Exercise brief: From the entries below, copy exactly the lines from the one that contains "volume: 20.6 Å3/atom" through the one that contains "volume: 10.7 Å3/atom", both included, and only those.
== Task material ==
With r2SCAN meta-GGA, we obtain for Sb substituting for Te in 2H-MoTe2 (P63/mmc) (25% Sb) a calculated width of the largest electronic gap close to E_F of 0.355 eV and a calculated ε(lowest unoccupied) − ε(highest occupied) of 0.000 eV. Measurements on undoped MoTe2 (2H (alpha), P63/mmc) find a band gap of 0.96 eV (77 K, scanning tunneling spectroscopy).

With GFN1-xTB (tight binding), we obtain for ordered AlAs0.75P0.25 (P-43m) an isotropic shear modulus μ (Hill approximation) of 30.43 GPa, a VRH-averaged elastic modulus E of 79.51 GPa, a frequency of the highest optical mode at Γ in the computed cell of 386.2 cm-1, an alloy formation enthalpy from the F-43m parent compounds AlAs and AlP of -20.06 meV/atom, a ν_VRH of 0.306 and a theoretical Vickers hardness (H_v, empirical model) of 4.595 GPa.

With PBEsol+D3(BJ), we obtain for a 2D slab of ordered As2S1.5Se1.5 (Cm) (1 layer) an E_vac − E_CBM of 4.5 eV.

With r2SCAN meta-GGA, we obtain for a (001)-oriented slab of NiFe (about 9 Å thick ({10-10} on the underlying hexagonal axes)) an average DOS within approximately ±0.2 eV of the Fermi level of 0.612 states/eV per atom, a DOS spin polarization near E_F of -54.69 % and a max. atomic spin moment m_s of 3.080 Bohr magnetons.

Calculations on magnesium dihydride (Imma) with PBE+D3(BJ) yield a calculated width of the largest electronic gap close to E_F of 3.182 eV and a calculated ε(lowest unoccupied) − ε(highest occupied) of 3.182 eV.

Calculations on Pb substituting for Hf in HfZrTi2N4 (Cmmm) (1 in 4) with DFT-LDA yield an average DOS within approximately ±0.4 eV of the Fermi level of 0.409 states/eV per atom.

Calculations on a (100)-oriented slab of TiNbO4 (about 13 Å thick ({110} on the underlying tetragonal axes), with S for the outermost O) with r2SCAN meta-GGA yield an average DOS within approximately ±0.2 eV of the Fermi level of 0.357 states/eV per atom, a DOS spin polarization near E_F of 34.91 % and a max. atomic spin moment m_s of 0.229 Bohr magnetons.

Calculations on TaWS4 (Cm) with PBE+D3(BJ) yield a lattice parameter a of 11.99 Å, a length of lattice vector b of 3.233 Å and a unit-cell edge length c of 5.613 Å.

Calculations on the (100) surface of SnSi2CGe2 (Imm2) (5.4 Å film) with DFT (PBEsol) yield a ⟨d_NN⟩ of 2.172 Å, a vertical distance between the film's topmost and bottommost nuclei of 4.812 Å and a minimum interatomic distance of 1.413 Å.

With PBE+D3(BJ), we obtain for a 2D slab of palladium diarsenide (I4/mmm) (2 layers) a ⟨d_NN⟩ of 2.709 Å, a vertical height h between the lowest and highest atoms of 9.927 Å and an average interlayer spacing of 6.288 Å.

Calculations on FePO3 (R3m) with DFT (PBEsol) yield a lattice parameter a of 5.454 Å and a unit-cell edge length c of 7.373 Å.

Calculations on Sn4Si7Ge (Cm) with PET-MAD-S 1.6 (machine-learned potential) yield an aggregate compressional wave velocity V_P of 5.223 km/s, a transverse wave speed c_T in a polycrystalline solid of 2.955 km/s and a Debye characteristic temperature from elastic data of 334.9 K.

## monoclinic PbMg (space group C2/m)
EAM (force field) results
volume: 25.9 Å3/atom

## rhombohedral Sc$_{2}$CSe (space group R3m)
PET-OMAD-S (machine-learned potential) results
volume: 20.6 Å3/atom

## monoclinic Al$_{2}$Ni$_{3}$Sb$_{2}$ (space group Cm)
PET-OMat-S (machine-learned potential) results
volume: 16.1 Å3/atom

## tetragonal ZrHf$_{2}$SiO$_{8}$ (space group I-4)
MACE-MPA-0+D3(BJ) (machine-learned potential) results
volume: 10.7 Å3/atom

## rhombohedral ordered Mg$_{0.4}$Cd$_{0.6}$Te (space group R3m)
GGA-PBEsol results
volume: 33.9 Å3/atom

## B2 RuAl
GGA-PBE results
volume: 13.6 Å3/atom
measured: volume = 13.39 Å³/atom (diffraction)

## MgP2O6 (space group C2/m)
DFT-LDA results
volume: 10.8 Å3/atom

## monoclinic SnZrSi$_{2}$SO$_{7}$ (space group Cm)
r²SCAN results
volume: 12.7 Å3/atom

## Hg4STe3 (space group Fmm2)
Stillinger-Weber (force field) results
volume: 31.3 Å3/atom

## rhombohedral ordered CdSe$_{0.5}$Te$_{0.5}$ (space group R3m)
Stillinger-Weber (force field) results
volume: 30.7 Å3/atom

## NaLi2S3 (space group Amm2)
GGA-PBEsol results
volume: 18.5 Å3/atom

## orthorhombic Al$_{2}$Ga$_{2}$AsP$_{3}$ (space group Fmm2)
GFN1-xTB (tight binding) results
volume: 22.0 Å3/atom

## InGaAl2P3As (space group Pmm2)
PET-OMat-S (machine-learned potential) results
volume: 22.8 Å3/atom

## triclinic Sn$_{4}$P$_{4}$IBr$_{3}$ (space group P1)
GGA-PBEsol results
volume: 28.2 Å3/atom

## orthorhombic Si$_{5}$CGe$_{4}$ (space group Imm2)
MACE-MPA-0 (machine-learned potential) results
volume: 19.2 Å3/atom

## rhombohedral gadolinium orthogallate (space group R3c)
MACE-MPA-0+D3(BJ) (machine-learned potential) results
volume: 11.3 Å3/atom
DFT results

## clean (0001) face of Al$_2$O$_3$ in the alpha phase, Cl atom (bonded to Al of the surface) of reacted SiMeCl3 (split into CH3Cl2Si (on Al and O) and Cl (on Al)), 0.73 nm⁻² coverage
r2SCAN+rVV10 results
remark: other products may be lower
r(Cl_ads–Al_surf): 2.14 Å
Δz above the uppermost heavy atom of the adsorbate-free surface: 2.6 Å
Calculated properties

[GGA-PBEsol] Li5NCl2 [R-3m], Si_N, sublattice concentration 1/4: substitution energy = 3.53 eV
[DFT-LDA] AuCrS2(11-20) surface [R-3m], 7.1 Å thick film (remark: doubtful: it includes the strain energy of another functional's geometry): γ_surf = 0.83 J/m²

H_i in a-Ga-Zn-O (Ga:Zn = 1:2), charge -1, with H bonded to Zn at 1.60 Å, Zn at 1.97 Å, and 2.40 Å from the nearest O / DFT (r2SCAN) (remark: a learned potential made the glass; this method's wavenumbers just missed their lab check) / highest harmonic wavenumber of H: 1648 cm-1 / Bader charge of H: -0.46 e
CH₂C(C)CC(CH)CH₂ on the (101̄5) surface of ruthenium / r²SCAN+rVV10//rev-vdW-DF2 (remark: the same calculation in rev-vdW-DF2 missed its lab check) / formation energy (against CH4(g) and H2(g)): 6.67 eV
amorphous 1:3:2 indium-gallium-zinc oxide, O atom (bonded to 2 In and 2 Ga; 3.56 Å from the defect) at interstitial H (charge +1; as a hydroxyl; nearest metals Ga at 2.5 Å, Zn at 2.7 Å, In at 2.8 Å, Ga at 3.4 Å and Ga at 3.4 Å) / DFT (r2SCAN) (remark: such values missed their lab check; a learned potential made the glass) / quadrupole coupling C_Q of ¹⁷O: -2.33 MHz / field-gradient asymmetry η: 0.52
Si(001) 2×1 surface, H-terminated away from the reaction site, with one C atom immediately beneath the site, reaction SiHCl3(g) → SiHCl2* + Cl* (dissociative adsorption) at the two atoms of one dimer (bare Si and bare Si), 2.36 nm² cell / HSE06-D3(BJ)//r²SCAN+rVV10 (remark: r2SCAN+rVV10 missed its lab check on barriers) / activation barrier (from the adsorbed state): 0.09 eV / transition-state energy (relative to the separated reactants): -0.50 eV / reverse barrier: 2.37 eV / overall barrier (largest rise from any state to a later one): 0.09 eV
===
== Task material ==
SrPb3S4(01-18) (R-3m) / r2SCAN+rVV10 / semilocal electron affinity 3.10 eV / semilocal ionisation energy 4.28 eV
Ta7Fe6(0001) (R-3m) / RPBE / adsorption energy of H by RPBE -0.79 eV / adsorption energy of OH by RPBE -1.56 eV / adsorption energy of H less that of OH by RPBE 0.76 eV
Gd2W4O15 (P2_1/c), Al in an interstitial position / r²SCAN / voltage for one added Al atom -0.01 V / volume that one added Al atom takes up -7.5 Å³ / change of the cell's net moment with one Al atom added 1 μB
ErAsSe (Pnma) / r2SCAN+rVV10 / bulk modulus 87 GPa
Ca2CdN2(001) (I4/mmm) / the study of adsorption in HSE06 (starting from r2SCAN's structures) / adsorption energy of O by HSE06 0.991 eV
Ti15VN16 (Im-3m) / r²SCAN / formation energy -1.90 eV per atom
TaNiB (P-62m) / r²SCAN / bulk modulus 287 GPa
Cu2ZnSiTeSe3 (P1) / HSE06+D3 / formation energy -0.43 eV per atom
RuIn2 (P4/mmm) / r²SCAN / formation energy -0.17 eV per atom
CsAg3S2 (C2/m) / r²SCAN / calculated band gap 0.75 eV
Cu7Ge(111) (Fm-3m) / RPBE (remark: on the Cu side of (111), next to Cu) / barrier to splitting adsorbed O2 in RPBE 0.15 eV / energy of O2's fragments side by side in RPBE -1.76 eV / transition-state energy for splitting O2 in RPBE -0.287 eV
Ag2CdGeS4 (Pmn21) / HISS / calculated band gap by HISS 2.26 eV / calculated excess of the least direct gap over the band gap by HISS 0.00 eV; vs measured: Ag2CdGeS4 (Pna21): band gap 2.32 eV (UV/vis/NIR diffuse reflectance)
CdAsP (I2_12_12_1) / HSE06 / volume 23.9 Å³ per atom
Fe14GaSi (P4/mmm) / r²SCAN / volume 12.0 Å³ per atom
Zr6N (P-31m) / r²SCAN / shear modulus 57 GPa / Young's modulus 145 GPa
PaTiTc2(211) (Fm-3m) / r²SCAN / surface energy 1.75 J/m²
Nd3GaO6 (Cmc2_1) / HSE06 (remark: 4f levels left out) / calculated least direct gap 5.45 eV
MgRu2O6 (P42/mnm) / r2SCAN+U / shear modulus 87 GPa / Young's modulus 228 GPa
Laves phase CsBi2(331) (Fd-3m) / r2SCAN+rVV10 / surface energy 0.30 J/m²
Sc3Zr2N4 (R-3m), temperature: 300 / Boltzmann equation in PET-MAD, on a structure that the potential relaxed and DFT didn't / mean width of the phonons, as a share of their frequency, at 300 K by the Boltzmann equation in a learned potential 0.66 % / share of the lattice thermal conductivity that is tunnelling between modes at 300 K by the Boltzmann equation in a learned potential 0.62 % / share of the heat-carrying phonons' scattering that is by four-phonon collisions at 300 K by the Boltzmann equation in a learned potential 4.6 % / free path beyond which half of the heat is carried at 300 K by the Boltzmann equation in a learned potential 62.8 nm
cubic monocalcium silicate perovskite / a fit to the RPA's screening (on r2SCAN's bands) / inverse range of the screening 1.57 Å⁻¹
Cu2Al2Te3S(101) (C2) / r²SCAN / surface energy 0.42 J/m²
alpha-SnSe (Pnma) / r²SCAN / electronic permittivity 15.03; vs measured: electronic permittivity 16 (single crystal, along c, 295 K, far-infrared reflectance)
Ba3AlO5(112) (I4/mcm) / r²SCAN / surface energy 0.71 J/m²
===
Expected output:
volume: 20.6 Å3/atom

## monoclinic Al$_{2}$Ni$_{3}$Sb$_{2}$ (space group Cm)
PET-OMat-S (machine-learned potential) results
volume: 16.1 Å3/atom

## tetragonal ZrHf$_{2}$SiO$_{8}$ (space group I-4)
MACE-MPA-0+D3(BJ) (machine-learned potential) results
volume: 10.7 Å3/atom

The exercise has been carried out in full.